An astrologer suggested building the shrine, and thereafter there were no more hiccups. The hotel, however, was demolished in 1987, and the site used for the Grand Hyatt Erawan, where the gal visited yesterday.
The shrine holds a statue of Phra Phrom, the Thai version of Hindu god of creation Brahma. Day in and day out there are lines of people waiting to pay homage here, many bringing him garlands, lengths of marigold flowers strung by ladies working just a few feet away.
This is such a holy place that when a deranged local smashed the statue on March 21st, 2006 he was immediately beaten to death by angry people around – a replacement statue was put in place on May 21st, 2006, at precisely 1139, when the sun was directly overhead. The new sculpture is plaster mixed with real gold, bronze and bits of the old statue.
Oh the colour of those flowers! But then colour abounds in Thailand. Everyone who has ever been there has a bit of Jim Thompson silk as a souvenir.
You do not even need to go to Thailand – you can buy his scrumptious fabrics in 40 countries (in England, guess what, the local distributor is Fox Linton, the design firm behind the glorious epitomal country house hotel, Coworth Park).
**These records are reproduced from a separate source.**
OH-terminated amorphous SiO₂ (4.1 OH nm⁻²), bis(cyclopentadienyl)ruthenium adsorbed on a full inhibitor layer of bis(dimethylamino)dimethylsilane (bound by SiMe2(NMe2)2 + H* → SiC4H12N* + C2H7N; 2.1 per nm²), 1.45 nm² surface unit cell, gas-phase pressure of 10 Pa
functional: transition-state theory on ωB97M-V//r2SCAN+rVV10
remark: not checked against measurements; one patch of a glass that a learned potential made; the slab has a lower form; with estimated vibrations
log10 θ_mol,eq (fractional, non-reactive) at 250 °C: -5.3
{"compound": "Sr4SnTe5", "space_group": "I4/mmm", "method": "MACE-MPA-0 (machine-learned potential)", "average volume per atom [A^3/atom]": 37.0}
{"compound": "Heusler YPd2Sn", "system": "under an applied pressure of 10 GPa", "method": "HSEsol", "average volume per atom [A^3/atom]": 17.5, "experiment": "YPd2Sn (Fm-3m) at ambient pressure: volume 18.81 Å³/atom (diffraction)"}
{"compound": "SrBe2PAs", "space_group": "I4mm", "method": "PET-OMAD-S (machine-learned potential)", "average volume per atom [A^3/atom]": 17.1}
{"compound": "Ti2ZrVGe2", "space_group": "P-4m2", "system": "-1% biaxial strain parallel to (001)", "method": "r²SCAN", "average volume per atom [A^3/atom]": 16.5}
{"compound": "NiCuSn2", "space_group": "P-3m1", "method": "SOGGA", "average volume per atom [A^3/atom]": 17.2}
{"compound": "InGa2Al2N5", "space_group": "I-4m2", "method": "PBEsol", "average volume per atom [A^3/atom]": 11.7}
{"compound": "NiPt3Cu8", "space_group": "P-3m1", "method": "HSE06", "average volume per atom [A^3/atom]": 12.8}
{"compound": "SiTe2", "space_group": "Ibam", "method": "LDA", "average volume per atom [A^3/atom]": 30.9}
{"compound": "BaMgGa3", "space_group": "I-4m2", "method": "r²SCAN", "average volume per atom [A^3/atom]": 23.7}
{"compound": "Ca3InO", "space_group": "Pm-3m", "system": "under an applied pressure of 4 GPa", "method": "PBEsol", "average volume per atom [A^3/atom]": 21.0}
{"compound": "Ti2Bi", "space_group": "I4/mmm", "system": "+1% biaxial strain parallel to (100)", "method": "HISS", "average volume per atom [A^3/atom]": 19.7}
{"compound": "FeGa", "space_group": "Pm-3m", "method": "r²SCAN", "average volume per atom [A^3/atom]": 12.7, "experiment": "FeGa (R-3m): volume 13.33 Å³/atom (diffraction)"}
{"compound": "Ti3HfAl8", "space_group": "P3m1", "method": "PBEsol", "average volume per atom [A^3/atom]": 16.0}
{"compound": "wolframite-type InNbO4", "method": "r²SCAN", "average volume per atom [A^3/atom]": 12.1, "experiment": "volume 11.96 Å³/atom (diffraction)"}
{"compound": "NaClF2", "space_group": "R-3m", "method": "PBEsol", "average volume per atom [A^3/atom]": 17.1}
{"compound": "LiNbO3-type LiTaO3", "system": "+4.5% biaxial strain parallel to (0001)", "method": "r²SCAN", "average volume per atom [A^3/atom]": 11.2, "experiment": "unstrained LiTaO3 (R3c): volume 10.56 Å³/atom (diffraction)"}
{"compound": "SrCaF4", "space_group": "I4_1/amd", "method": "LDA", "average volume per atom [A^3/atom]": 13.8}
{"compound": "Ac2YTl3Te6", "space_group": "C2/m", "system": "+2% biaxial strain parallel to (010)", "method": "r²SCAN", "average volume per atom [A^3/atom]": 39.9}
{"compound": "Sc3InBi2O4", "space_group": "Amm2", "method": "r²SCAN", "average volume per atom [A^3/atom]": 17.8}
{"compound": "CaAg4P2", "space_group": "Cmmm", "system": "-1.6% biaxial strain parallel to (001)", "method": "vdW-DF-C09", "average volume per atom [A^3/atom]": 17.8}
{"compound": "Pb3ZnS2Se2", "space_group": "R3m", "method": "HISS", "average volume per atom [A^3/atom]": 26.2}
{"compound": "Zn3CdAt8", "space_group": "P-3m1", "method": "PET-MAD-S 1.6+D3(BJ) (machine-learned potential)", "average volume per atom [A^3/atom]": 34.4}
{"compound": "Ca2La4Sn2PN", "space_group": "I4/mmm", "method": "PBEsol", "average volume per atom [A^3/atom]": 28.1}
{"compound": "ilmenite-type MnNiO3", "system": "-1% biaxial strain parallel to (0001)", "method": "PBEsol", "average volume per atom [A^3/atom]": 8.9}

First-principles data

Compound, Case, Method, Remark, Calculated Eg (counting any defect levels) [eV]
tetragonal (P42/nmc) HfO₂:Ca with Ca at a cation-site fraction of 3.12% and compensating V_O at an O-site fraction of 1.56%, "on a (001) polar-phase template at 0% epitaxial strain, in its own energetically favored orientation, one Hf₃₁CaO₆₃ quasirandom configuration", r2SCAN+rVV10, not checked against measurements, 4.64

Calculated properties

A neutral boron monovacancy in B3CsH3 (Fm-3m) (28 atoms per supercell) was studied in DFT-r2SCAN, where its mean outward displacement of first-shell atoms from the defect site equals -1.400 Å and its max. displacement of host atoms equals 1.803 Å. Within DFT-PBEsol, neutral palladium on the calcium site in AuCa2Pd3Si4 (P-4m2) (30 atoms per supercell) is found to have a mean outward displacement of first-shell atoms from the defect site of -0.015 Å and a max. displacement of host atoms of 0.097 Å. Neutral gallium on the arsenic site in AsGaNa (C2/m) (36 atoms per supercell) was studied in DFT-r2SCAN, where its mean outward displacement of first-shell atoms from the defect site equals -0.022 Å and its max. displacement of host atoms equals 0.191 Å. A neutral niobium monovacancy (14-fold site) in AlMn5Nb4 (P4/mmm) (40 atoms per supercell) was studied in DFT-PBEsol, where its mean outward displacement of first-shell atoms from the defect site equals -0.017 Å and its max. displacement of host atoms equals 0.107 Å. A neutral ytterbium monovacancy in cubic Laves phase Co2Yb (24 atoms per supercell) was studied in DFT-PBEsol, where its mean outward displacement of first-shell atoms from the defect site equals -0.037 Å and its max. displacement of host atoms equals 0.357 Å. Within DFT-HSE06, neutral selenium on the sulfur site in Ag2GeHgS2Se2 (C2) (32 atoms per supercell) is found to have a mean outward displacement of first-shell atoms from the defect site of 0.098 Å and a max. displacement of host atoms of 0.185 Å. Within DFT-r2SCAN, a neutral aluminum monovacancy in AgAl6Cu (Fm-3m) (32 atoms per supercell) is found to have a mean outward displacement of first-shell atoms from the defect site of -0.038 Å and a max. displacement of host atoms of 0.135 Å. Within DFT-r2SCAN, a neutral tungsten monovacancy in Ru3Ta4W (I4/mmm) (32 atoms per supercell) is found to have a mean outward displacement of first-shell atoms from the defect site of -0.066 Å and a max. displacement of host atoms of 0.072 Å. Within DFT-PBEsol, neutral tellurium on the vanadium site in Te3V2 (R-3c) (30 atoms per supercell) is found to have a mean outward displacement of first-shell atoms from the defect site of 0.230 Å and a max. displacement of host atoms of 0.397 Å. A neutral oxygen monovacancy in Ba2CrO6Zr (I4/mmm) (30 atoms per supercell) was studied in DFT-r2SCAN, where its mean outward displacement of first-shell atoms from the defect site equals 0.147 Å and its max. displacement of host atoms equals 0.175 Å. Within DFT-r2SCAN, a neutral Te vacancy in Mg2Cd2S3Te (R3m) (32-atom cell) is found to have a mean outward displacement of first-shell atoms from the defect site of -0.267 Å and a max. displacement of host atoms of 0.441 Å. A neutral W-on-Ti antisite in Ti2WIn (P4/mmm) (32-atom cell) was studied in DFT-r2SCAN, where its mean outward displacement of first-shell atoms from the defect site equals -0.010 Å and its max. displacement of host atoms equals 0.022 Å.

There is even a Jim Thompson Fabrics blog, telling all about the use of his colourful silks and printed cottons in premium shows and so on – I say ‘his’, because despite the fact not a squeak has been heard of him since he disappeared on Easter Sunday, March 26th, 1967, in the Cameron Highlands of Malaysia, his legacy lives on. Personally I buy my Jim Thompsons in ‘his’ boutique at Four Seasons Bangkok.
What a sense of arrival there is at this luxury hotel, ten minutes’ walk south of the Erawan Shrine. From the main entrance, where cars pull up, it is a 30-foot walk between big decorative pools, both holding a starkly-white Puck figure (yes, the little imp again), rising, as it were, from hundreds of waterlilies.
Inside the main building, the lobby soars through two floors – room for live music in an upper gallery. More colour abounds. A bar at one end of the lobby turns a vivid gentian blue at night.
Overhead, 24/7, the ceiling is a painting of soft pinks and purples outlined in real gold leaf. The main flower display here is soft colours, to match. Elsewhere, in corridors and the lounge, there are brighter hues, with lots of orchids.
The hotel is marvellously, 30 years old this very year, and delightfully lives up to its heritage (first Peninsula, then Regent and, for the last nine years, Four Seasons). Interestingly, one of its restaurants, Spice Market, also celebrates its half-century.
It was designed by a Jim Thompson contemporary, John Rifenberg, another erudite American expat who made Bangkok his home. I knew Rifenberg, and would revel in every minute of long lunches or cocktails with him, here or at his home nearby.
He was a raconteur and gossip from another, much-missed age. The hotel started with a strong food culture, and it continues.
In a couple of weeks’ time Four Seasons Hotel Bangkok holds its 13th annual World Gourmet Festival. The line-up this year is sensational.
In alphabetical order, there will be Shanghai-born Shiqin Chen, chef of the Michelin-starred La Rei in Il Boscareto; Diego Irrera, from 1884 Restaurante in Mendoza; Galvin Lim from Les Amis, Singapore; Igor Macchia from La Credenza, Piedmont; Michael Mina, the polymath restaurateur who is probably best known for his own-name restaurant in the at 252 California Street, San Francisco; Victor Quintillà Imbernón from lluerna, in Barcelona; Masa Shimakawa of Onyx, Los Angeles, and, finally, Frédéric Vardon of Le 39V in Paris. There is also tea mixologist Robert Schinkel, ambassador for Dilmah Tea.
The whole Festival is sponsored by Citibank, Mercedes-Benz and Thai Airways and it is a massive fundraiser for Save A Child’s Life from AIDS, a local charity whose patron, HRH Princess Soamsawali, is very much involved – yes, once again there is a reminder of how closely Bangkok hotels interlink with Thai royalty. Baht 500, about £10, from every ticket goes to the charity.
And meanwhile, even before the Festival begins, the eating and drinking goes on at this 354-room luxury hotel (my favourite rooms are those looking across Rajadamri Road to the Royal Bangkok Sports Club with its racing track bordering the golf).
When I leave, going out between the Pucks, I notice the new uniforms of the bellboys, with baggy Thai trousers in a soft turquoise that matches the lobby’s ceiling and its flowers. The gal approves.